Arguments for personal privacy outside one’s home take several forms. Utilitarian reasons include separating business and pleasure, preventing identity theft, fear of an enemy or criminal ‘using’ data, and simple modesty. Civil liberties advocates cite Fourth Amendment protections “of the people to be secure in their persons, houses, papers, and effects,” protections that are traditional bulwarks against an intruding state, although Google is a private company.
Collected Info Without Consent
In April 23, 2010, privacy officials in Germany accused Google of capturing private information from WiFi networks, citing evidence Street View cars were collecting passwords, e-mails, and other personal data transmitted over wireless networks from unsuspecting people. Google denied the charge of collecting ‘payload’ (that is, personal) information.
German authorities subsequently demanded an audit of Google's data, whereupon Google disclosed it had “inadvertently” collected bits and pieces of payload data since 2007. The company immediately ceased doing so within Germany.
In the summer of 2010, a report from Canadian privacy officials revealed data collected by Google included full emails and passwords, usernames, home addresses, and phone numbers. In October the company admitted the quantity and completeness of data was greater than previously stated. Again, Google insisted the info-gathering, conducted internationally over a period of two to three years, was inadvertent, and it promised to delete the data.
‘Slap on the Wrist’
Several national governments are questioning Google's innocence. The Czech Republic has banned Google from taking more images, and Germany and Italy require opt-out measures for people from the mapping process. French authorities have pulled over Street View cars to ensure they no longer collect personal data. Britain recently concluded Google had violated United Kingdom privacy law. T the European Union announced plans to enact stronger Internet rules.
Compared to their European counterparts, U.S. authorities have been muted. The Federal Trade Commission closed its Street Car investigation this past October after Google promised to delete information collected by Street Cars, designate a director of privacy, and providing enhanced privacy training for employees, Speculation abounds regarding why the FTC ceased its investigation.
The National Legal and Policy Center claims Google was let off with a wrist-slap because of close ties to the Obama administration. The NLPC points to Google CEO Schmidt's endorsement of Obama in 2008, several former Google employees currently employed by the administration, and a $30,000 per person fundraiser for Obama held by Google executive Marissa Mayer at her home shortly before the investigation closed.
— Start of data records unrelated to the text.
Simulation summary

Compound & Space group & Method & Result \\
\hline
C₁₂H₁₆O₃S & P2₁ & r2SCAN+rVV10 & Bader volume averaged over C sites 9.4 Å^3; Bader volume averaged over H sites 6.4 Å^3; Bader volume averaged over O sites 14.8 Å^3; Bader volume averaged over S sites 17.2 Å^3 \\
AuIn₅S₈ & F-43m & r2SCAN meta-GGA & Bader volume averaged over Au sites 26.1 Å^3; Bader volume averaged over In sites 16.1 Å^3; Bader volume averaged over S sites 26.6 Å^3 \\
Ca₂YIn₃ & P4/mmm & r2SCAN meta-GGA & Bader volume averaged over Ca sites 15.5 Å^3; Bader volume averaged over Y sites 18.8 Å^3; Bader volume averaged over In sites 38.7 Å^3 \\
Ba₃MgGeN₄ & Pnna & r2SCAN meta-GGA & Bader volume averaged over Ba sites 25.1 Å^3; Bader volume averaged over Mg sites 5.7 Å^3; Bader volume averaged over Ge sites 9.8 Å^3; Bader volume averaged over N sites 19.0 Å^3 \\
RbPuGeTe₃ & P2₁/m & r2SCAN+rVV10 & Bader volume averaged over Rb sites 29.1 Å^3; Bader volume averaged over Pu sites 23.0 Å^3; Bader volume averaged over Ge sites 22.6 Å^3; Bader volume averaged over Te sites 47.2 Å^3 \\
EuYSi₂O₇ & C2 & r2SCAN meta-GGA & Bader volume averaged over Eu sites 15.9 Å^3; Bader volume averaged over Y sites 13.0 Å^3; Bader volume averaged over Si sites 2.8 Å^3; Bader volume averaged over O sites 16.0 Å^3 \\
Y₃SBr₇ & P3m1 & r2SCAN+rVV10 & Bader volume averaged over Y sites 14.7 Å^3; Bader volume averaged over S sites 35.1 Å^3; Bader volume averaged over Br sites 39.2 Å^3 \\
Sr₃In₂N₄ & C2/c & r2SCAN meta-GGA & Bader volume averaged over Sr sites 17.8 Å^3; Bader volume averaged over In sites 16.2 Å^3; Bader volume averaged over N sites 18.6 Å^3 \\
Ba3MnUS6 & R-3c & r2SCAN+rVV10 & Bader volume averaged over Ba sites 26.1 Å^3; Bader volume averaged over Mn sites 11.3 Å^3; Bader volume averaged over U sites 21.0 Å^3; Bader volume averaged over S sites 29.1 Å^3 \\
C₁₈H₁₆N₂O₂ & P-1 & r2SCAN+rVV10 & Bader volume averaged over C sites 10.7 Å^3; Bader volume averaged over H sites 5.8 Å^3; Bader volume averaged over O sites 15.8 Å^3; Bader volume averaged over N sites 14.2 Å^3 \\
Sr₂Ni₂Zn & C2/c & r2SCAN meta-GGA & Bader volume averaged over Sr sites 20.8 Å^3; Bader volume averaged over Ni sites 24.0 Å^3; Bader volume averaged over Zn sites 22.8 Å^3 \\
SrZnSi₂ & Cmcm & r2SCAN meta-GGA & Bader volume averaged over Sr sites 18.6 Å^3; Bader volume averaged over Zn sites 16.3 Å^3; Bader volume averaged over Si sites 23.7 Å^3 \\
NiSc7I12 & R-3 & r2SCAN+rVV10 & Bader volume averaged over Ni sites 29.9 Å^3; Bader volume averaged over Sc sites 12.4 Å^3; Bader volume averaged over I sites 43.6 Å^3 \\
BaGaGe & P6₃/mmc & r2SCAN meta-GGA & Bader volume averaged over Ba sites 29.1 Å^3; Bader volume averaged over Ga sites 24.5 Å^3; Bader volume averaged over Ge sites 30.0 Å^3 \\
Mg₈Pt₂In & C2/m & r2SCAN meta-GGA & Bader volume averaged over Mg sites 8.9 Å^3; Bader volume averaged over Pt sites 53.8 Å^3; Bader volume averaged over In sites 55.1 Å^3 \\
Ta₃Rh₂Ir & P4/mmm & r2SCAN meta-GGA & Bader volume averaged over Ta sites 13.5 Å^3; Bader volume averaged over Rh sites 17.5 Å^3; Bader volume averaged over Ir sites 18.8 Å^3 \\
Y₂BiPuO₈ & Cmmm & r2SCAN+U & Bader volume averaged over Y sites 12.5 Å^3; Bader volume averaged over Bi sites 13.0 Å^3; Bader volume averaged over Pu sites 15.4 Å^3; Bader volume averaged over O sites 15.1 Å^3 \\
TlBaMnBr₅ & C2/c & r2SCAN+U+rVV10 & Bader volume averaged over Tl sites 35.4 Å^3; Bader volume averaged over Ba sites 28.6 Å^3; Bader volume averaged over Mn sites 15.3 Å^3; Bader volume averaged over Br sites 44.0 Å^3 \\
Hf₄Rh₅In & P4/mmm & r2SCAN meta-GGA & Bader volume averaged over Hf sites 13.1 Å^3; Bader volume averaged over Rh sites 20.5 Å^3; Bader volume averaged over In sites 16.4 Å^3 \\
CsCdScSe₃ & P2₁/m & r2SCAN+rVV10 & Bader volume averaged over Cs sites 37.6 Å^3; Bader volume averaged over Cd sites 19.4 Å^3; Bader volume averaged over Sc sites 11.2 Å^3; Bader volume averaged over Se sites 36.0 Å^3 \\
ordered ScMg₀.₅Zn₁.₅ & P-3m1 & r2SCAN meta-GGA & Bader volume averaged over Sc sites 12.3 Å^3; Bader volume averaged over Mg sites 6.3 Å^3; Bader volume averaged over Zn sites 25.4 Å^3 \\
Ba₂CaAu₃Bi₄ & P-4m2 & r2SCAN+rVV10 & Bader volume averaged over Ba sites 29.4 Å^3; Bader volume averaged over Ca sites 15.1 Å^3; Bader volume averaged over Au sites 30.2 Å^3; Bader volume averaged over Bi sites 34.2 Å^3 \\
Sr3Pd4In2 & C2/m & r2SCAN meta-GGA & Bader volume averaged over Sr sites 20.7 Å^3; Bader volume averaged over Pd sites 27.6 Å^3; Bader volume averaged over In sites 26.9 Å^3 \\
Bi₂(SeO₄)(TeO₃)₂ & C2/c & r2SCAN meta-GGA & Bader volume averaged over Bi sites 18.4 Å^3; Bader volume averaged over Te sites 18.6 Å^3; Bader volume averaged over Se sites 8.4 Å^3; Bader volume averaged over O sites 15.1 Å^3 \\
AcInSe3 & C2/m & r2SCAN+rVV10 & Bader volume averaged over In sites 20.3 Å^3; Bader volume averaged over Ac sites 25.9 Å^3; Bader volume averaged over Se sites 34.1 Å^3 \\
RbRuOsO₆ & Imma & r2SCAN meta-GGA & Bader volume averaged over Rb sites 28.3 Å^3; Bader volume averaged over Ru sites 9.9 Å^3; Bader volume averaged over Os sites 9.7 Å^3; Bader volume averaged over O sites 13.5 Å^3 \\
Sc₈Co₂Ag & Imm2 & r2SCAN meta-GGA & Bader volume averaged over Sc sites 14.1 Å^3; Bader volume averaged over Co sites 36.1 Å^3; Bader volume averaged over Ag sites 37.6 Å^3 \\
Fe₅Co₂ & R-3m & r2SCAN meta-GGA & Bader volume averaged over Fe sites 11.3 Å^3; Bader volume averaged over Co sites 11.9 Å^3 \\
alpha-Cr₅Al₈ & - & r2SCAN meta-GGA & Bader volume averaged over Cr sites 15.1 Å^3; Bader volume averaged over Al sites 14.8 Å^3 \\
SrCa₇Mn₇TiO₂₁ & P1 & r2SCAN+U & Bader volume averaged over Sr sites 16.1 Å^3; Bader volume averaged over Ca sites 11.7 Å^3; Bader volume averaged over Mn sites 8.7 Å^3; Bader volume averaged over Ti sites 8.1 Å^3; Bader volume averaged over O sites 13.2 Å^3 \\
Ba₂Mg₃Sn₄ & C2/m & r2SCAN meta-GGA & Bader volume averaged over Ba sites 30.3 Å^3; Bader volume averaged over Mg sites 8.9 Å^3; Bader volume averaged over Sn sites 47.1 Å^3 \\
Li₂Si₂O₅ & Ccc2 & r2SCAN meta-GGA & Bader volume averaged over Li sites 3.0 Å^3; Bader volume averaged over Si sites 2.8 Å^3; Bader volume averaged over O sites 18.0 Å^3 \\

Others point to Google's explicit partnerships with the federal government. The July 28, 2010 issue of Wired magazine, for example, featured a story linking Google and Central Intelligence Agency Web monitoring activity.
The Federal Communications Commission is currently examining whether Google violated the Federal Wiretap Act and the Communications Act by intercepting radio communications without authorization. In addition, the Energy and Commerce Committee of the U.S. House of Representatives—now under Republican control—may investigate whether the FTC granted special considerations to Google.
Schmidt has exacerbated the tension with certain public comments. He recently retracted a remark made during an October CNN appearance in which he claimed people who disliked being included in Google's mapping should simply move.